Why: Lets you move fast safely; wrong bets don’t become outages.

How

  • Ship behind feature flags / kill switches; default off for risky changes.
  • Small PRs with clear revert points; avoid mega-commits.
  • Branch-by-abstraction: keep old/new impls switchable during refactors.
  • Backward-compatible DB migrations (additive first; remove later).
  • Automate one-click rollback in CI/CD.

💡 Design so failures are isolated and the system degrades gracefully.

Why: One broken dependency shouldn’t take the whole product down.

How

  • Add timeouts + retries with jitter to all network calls.
  • Use circuit breakers to fail fast when a dependency is sick.
  • Introduce rate limits/quotas per client/tenant to protect shared resources.
  • Make handlers idempotent so retries are safe.
  • Isolate resources with bulkheads (separate pools/queues).

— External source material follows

Calculated properties

According to r²SCAN ΔSCF, Br on O's site in monoclinic HfO2 (P21/c) (charge +3, on the O site with 3 Hf at 2.04 to 2.14 Å, atom: Hf with 6 O at 1.99 to 2.30 Å and 1 Br at 2.55 Å, 2.4 Å from the defect) (remark: such values missed their lab check, which had only other elements; the frozen core may make Hf's shifts 10 to 20% too large) has a Hf 4f core-level binding energy shift from the defect-free crystal of 0.80 eV, an initial-state Hf 4f binding-energy shift with respect to the pristine crystal of 0.89 eV and a final-state contribution to the Hf 4f core-level shift relative to the perfect crystal of -0.09 eV.

At the r²SCAN ΔSCF on HSE06 geometries level, a Hf atom (bonded to 6 O at 2.00 to 2.47 Å; 3.4 Å into the amorphous HfO2 from the interface) in a stack of amorphous SiO2 capped with amorphous HfO2 (model no. 2) (remark: atoms' shifts narrowly missed their lab check; one small model of the interface; the frozen core made Hf's shifts 21% too large in test molecules) shows a Hf 4f binding energy shift relative to the average inside the amorphous HfO2 of 0.46 eV.

At the PBEsol ΔSCF on r²SCAN geometries level, a Hf atom (bonded to 4 O at 2.02 to 2.30 Å, 1 C at 2.06 Å and 1 N at 2.19 Å; bonded to the added C; 2.3 Å into the monoclinic HfO2(010) from the electrode's outer plane) at C on O's site (2.2 Å into the monoclinic HfO2(010) from the electrode's outer plane) in a stack of monoclinic HfO2(010) between TiN(001) electrodes (remark: atoms' shifts narrowly missed their lab check; one small model of the interface; the stack has a lower, rebuilt form; includes a wider rearrangement of the stack; without the defect, a final state screened by an electron from the metal, up to 1 eV under the poorly screened one; the frozen core made Hf's shifts 21% too large in test molecules) shows a defect-induced shift in the Hf 4f binding energy of the same atom of -0.92 eV, a ΔEB^initial(Hf 4f) vs. the same atom without the defect of -0.75 eV and a screening part of the defect-induced Hf 4f core-level shift (same atom, with vs. without the defect) of -0.17 eV.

💡 Build visibility (logs, metrics, traces) into new code paths immediately.

Why: You can’t fix what you can’t see; fast detection enables fast rollback.

How

  • Add structured logs with trace/request IDs and key fields.
  • Emit golden signals: latency, error rate, throughput, saturation.
  • Instrument critical spans with distributed tracing.
  • Create per-release dashboards + alerts before rollout.
  • Define SLOs and use error budgets to gate releases.

Tier 2 — Strong Enablers (Use Often)

💡 Deliver the smallest end-to-end outcome that moves the metric.

Why: Real feedback fast; less unfinished scaffolding; lower coordination overhead.

How

  • Slice by user journey (input → process → output), not layers.
  • Stub/memoize slow or unavailable dependencies to keep flow working.
  • Define “good-enough” acceptance tests; time-box unknowns.
  • Cut scope aggressively; create a “Not Doing Now” list.
  • Avoid parallel partial layers — always close the loop.

💡 Novelty is a tax in wartime; choose stable, known tools.

Why: Fewer unknowns, faster onboarding, simpler ops when you’re sleep-deprived.

How

  • Standardize on known stacks; avoid introducing new frameworks mid-crunch.
  • Use managed services (DB, cache, queues, auth) over self-hosted.
  • Reuse existing patterns in the repo; resist greenfield rewrites.
  • Document one blessed way to do common tasks (HTTP, DB, logging).

💡 Push behavior to the object with the data (Tell, Don't Ask). Interact only with direct collaborators, not chained internals (LoD).

Why: Reduces coupling and “train-wreck” calls; changes stay local and fast.

How

  • Replace a.b().c().d() with facade methods: a.doThing().
  • Move decision logic into the object that owns the state.
  • Add adapters around messy dependencies to expose clean commands.
  • Test via behavioral contracts (public methods), not internal state.

Tier 3 — Contextual / Strategic (Apply When Fit)

💡 Derive solutions from goals and constraints, not habit.

Why: Avoids cargo culting; finds leaner routes when precedent doesn’t fit.

How

  • Define success metrics (e.g., p95 latency < 300ms, <1% error rate).
  • List hard constraints (SLOs, budget, headcount, deadlines).
  • Remove nice-to-haves; cut to minimal requirement set.
  • Compare options with a simple scorecard (impact × time × risk).
  • Decide quickly; make it reversible when possible.

💡 Assemble behavior by combining small parts, not extending deep hierarchies.

Why: Localizes change; parallelizes work; fewer “fragile base class” surprises.

How

  • Use interfaces + dependency injection to swap implementations.
  • Prefer Strategy/Decorator over base-class branching.
  • Keep modules replaceable; avoid global singletons.
  • Test at seams with contract tests.

💡 Solve load by adding resources/config first; optimize code later.

Why: Buys time quickly without risky refactors.

How

  • Increase replicas/instances; raise CPU/memory limits.
  • Add a cache (CDN, in-memory) in front of hot paths.
  • Use autoscaling with sane floor/ceiling and health checks.
  • Defer algorithmic optimizations until demand stabilizes.

Bonus Habits

  • Debt Ledger: Log every shortcut with an owner and due date.
  • Pre-Ship / Post-Ship Checklist: Verify flag toggles, rollback tested, metrics live, runbook linked.